To apply the CLT, find the mean and variance of each Bi and from that the mean and variance of Bidi (treating the di as given constants) and from that the mean and variance of Dbar, using the rules of expectation and variance. Based on this find the normal approximation to the full reference distribution of the Dbar values and give the approximate two-sided p-value of Dbar.observed. Examine the variance ratio criterion that plays an important role in the CLT. What is its numerical size here, expressed in terms of the variances of Bidi/n? For the simulation approach generate random vectors (B 1 ,…, Bn) and evaluate Dbar each time, using the given vector (d 1 , …, dn ).
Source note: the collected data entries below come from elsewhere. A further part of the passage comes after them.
Computed values

Task: estimate the SOGGA result for tetragonal La3Fe2N6 (I4/mmm) (with the lattice vectors of La3V2N6).
Answer: near-Fermi-level density of states (DOS, window half-width ≈ 0.4 eV) 0.516 states/eV per atom, degree of spin polarisation around EF -28.83 % and maximum spin magnetic moment on a single atom 1.987 μB

Q: What does MACE-MPA-0 (machine-learned potential) give for monoclinic ordered Ba0.5Sr0.5SbO3 (Cm)?
A: The VRH shear modulus G is 35.98 GPa, the Young's modulus (Voigt–Reuss–Hill average) is 97.35 GPa, the VRH Poisson's ratio is 0.353, the polycrystalline longitudinal sound velocity is 5.103 km/s, the vt (polycrystal) is 2.432 km/s and the θD from the mean sound velocity is 327.3 K.

Task: estimate the MACE-MPA-0+D3(BJ) (machine-learned potential) result for monoclinic Cs2BiSbO4 (C2) (remark: doubtful: it relaxed to a cell whose proportions differ from the given one's by over 8%; without LO-TO splitting).
Answer: maximum zone-center phonon frequency (no LO-TO splitting) 569 1/cm

Task: estimate the HSE06 result for Sb3AlN2As2 (P3m1).
Answer: atomic volume 23.6 Å³/atom

Q: What does PBEsol give for tetragonal Mn4Pd3Ni (I4/mmm) (with the lattice vectors of Mn4Co3Ni)?
A: The mean nearest-neighbor separation is 2.432 Å and the mean Pd-site bond distance (CN = 8) is 2.461 Å.

Q: What does PBEsol give for K2CaH4 (I4/mmm)?
A: The atomic volume is 19.1 Å³/atom.

Q: What does PBEsol give for MnPd6In (Cmcm)?
A: The density is 11.15 g cm⁻³, the mean nearest-neighbor separation is 2.747 Å, the lattice parameter a is 5.581 Å, the unit-cell parameter b is 15.48 Å and the lattice parameter c is 5.571 Å.

Q: What does LDA give for tetragonal Cu2PbAs2 (I-42d)?
A: The heat of formation is 0.39 eV per atom.

Q: What does HSE06+BSE give for triclinic H3Se2 (P1) (at 3 GPa)?
A: The Eb (lowest direct exciton) is 0.754 eV and the BSE refractive index at 589 nm is 2.675.

Q: What does PET-OMat-S (machine-learned potential) give for tetragonal SrPtSn3 (I4mm)?
A: The atomic volume is 27.1 Å³/atom.

Task: estimate the optB88-vdW result for hexagonal Ti3Co2Al3 (P-62m).
Answer: theoretical band gap 0.00 eV

Task: estimate the PBEsol result for tetragonal ordered Cs0.5Rb0.5H (P4/mmm) (ε_biax = +2.4% in the (110) plane) (remark: without LO-TO splitting).
Answer: maximum zone-center phonon frequency (no LO-TO splitting) 698 1/cm

Q: What does r2SCAN give for TaRh2Al5 (I4/mmm)?
A: The density is 7.388 g cm⁻³, the mean nearest-neighbor separation is 2.574 Å, the lattice parameter a is 4.015 Å, the lattice parameter c is 14.55 Å and the mean Rh-site bond distance (CN = 12) is 2.655 Å.

Task: estimate the PET-OMAD-S (machine-learned potential) result for monoclinic ordered Zr0.5Ti0.5WC2 (C2/m) (ε_biax = +2.4% in the (001) plane).
Answer: E_strain 21.32 meV atom⁻¹ and average in-plane stress (σxx + σyy)/2 (tensile > 0) 12.86 GPa

Q: What does MS1 give for γ-TiCu (P4/nmm) ([001]–[100] shear strain: +1.5%)?
A: The near-Fermi-level density of states (DOS, window half-width ≈ 0.2 eV) is 0.584 states/eV per atom and the mean carrier speed at the Fermi energy is 3.783 10⁵ m/s.

Q: What does HSE06+D3(BJ) give for KOsOCl4 (C2/m) (+1.6% uniaxial strain along [010]) (remark: doubtful: the k-mesh, or the interpolation on it, may be too coarse)?
A: The maximum spin magnetic moment on a single atom is 0.750 μB.

Q: What does optB88-vdW give for tetragonal SrCrO2 (P4/mmm) (with the lattice vectors of SrCuO2)?
A: The theoretical band gap is 0.00 eV.

In experiments on TiFeO3 (ilmenite, R-3), the formation enthalpy is -1232 kJ/mol (298 K).
Q: What does SOGGA give for rhombohedral TiFeO3 (R-3c) (remark: not the ground state)?
A: The heat of formation is -1.92 eV per atom.

Q: What does r2SCAN give for tetragonal LaNiCuSi2 (P4/nmm) (ε_biax = +0.5% in the (001) plane)?
A: The theoretical band gap is 0.00 eV.

Q: What does r2SCAN give for Mn3Cu (Pmmn) (-2.25% uniaxial strain along [001], other dimensions held) (remark: doubtful)?
A: The net magnetization is 0.70 μB per atom.

Task: estimate the r2SCAN result for tetragonal Ba3Sc2Cu2O5S2 (I4/mmm) (ε_biax = -1% in the (110) plane).
Answer: lattice strain perpendicular to the (110) planes 0.624 %

Q: What does r2SCAN give for CuZnHgBS4 (I-4)?
A: The hole effective mass (harmonic mean over directions) is 0.780 m_0.

Task: estimate the WC result for monoclinic HfTiVTa2C5 (Pm) (ε_biax = +2.4% in the (001) plane).
Answer: near-Fermi-level density of states (DOS, window half-width ≈ 0.4 eV) 0.337 states/eV per atom

Task: estimate the HSE06 result for monoclinic ordered Sr0.5Ca0.5PdAl2Si (C2) (ε_biax = +2.4% in the (100) plane) (remark: doubtful).
Answer: E_strain 9.689 meV atom⁻¹

Q: What does SevenNet-l3i5 (machine-learned potential) give for tetragonal TiCoNi2 (P4/mmm) (ε_biax = +2% in the (001) plane)?
A: The E_strain is 6.992 meV atom⁻¹ and the average in-plane stress (σxx + σyy)/2 (tensile > 0) is 4.617 GPa.

Task: estimate the rev-vdW-DF2 result for trigonal copper(II) hexafluorozirconate (P-3).
Answer: atomic volume 14.3 Å³/atom

Task: estimate the SG4 result for Nb6NiAu (Pm-3).
Answer: VRH Poisson's ratio 0.317, polycrystalline longitudinal sound velocity 5.525 km/s, vt (polycrystal) 2.860 km/s and θD from the mean sound velocity 373.4 K

Q: What does r2SCAN give for trigonal Nb2Ti3V4 (P-3m1)?
A: The atomic volume is 15.6 Å³/atom.

Q: What does rev-vdW-DF2 give for GeP (R-3m)?
A: The c33 is 44.37 GPa, the c44 is 17.07 GPa and the VRH Poisson's ratio is 0.205.

Task: estimate the rev-vdW-DF2 result for FeCl2 (R-3m).
Answer: near-Fermi-level density of states (DOS, window half-width ≈ 0.2 eV) 0.808 states/eV per atom, mean carrier speed at the Fermi energy 1.482 10⁵ m/s, degree of spin polarisation around EF -100 %, VRH shear modulus G 14.22 GPa, Young's modulus (Voigt–Reuss–Hill average) 36.45 GPa and c11 74.86 GPa

When unstrained NbTe2 (C2/m) is measured, the volume is 26.20 Å³/atom (diffraction).
Q: What does r2SCAN give for monoclinic NbTe2 (C2/m) (+3% biaxial strain in the (010) plane)?
A: The atomic volume is 28.9 Å³/atom.

Task: estimate the PBEsol+DMFT result for tetragonal Fe6PtPdAg2 (P4mm).
Answer: max. long-lived d moment (PM state) 2.701 μB and maximum short-time (τ = 0) d-shell moment 2.848 μB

Hint: to generate such a vector (B 1 ,…, Bn), note that rbinom(n,1,.5) generates a vector of length n filled with 0’s and 1’s, independently chosen with probability ½ each. You can transform 0’s and 1’s into -1 and +1, respectively, using rbinom(n,1,.5)*a-b for appropriate a and b, try various choices of a and b to get the hang of it. Do this generation of Dbar Nsim=10000 times in a loop as part of a function. This function should also plot a histogram of the Nsim generated Dbar values and show superimposed the normal density determined in the previous approach. This simulated histogram is also a good approximation to the full reference distribution. Use this simulated set of Nsim Dbar values to estimate the two-sided p-value for Dbar.observed. Give the details of your normal approximation, the value of the variance ratio criterion, your simulation code, the histogram plot with normal density, and the two p-value assessments. Try to make the code general enough so that it can be applied to a data set D.vec of any length n>1.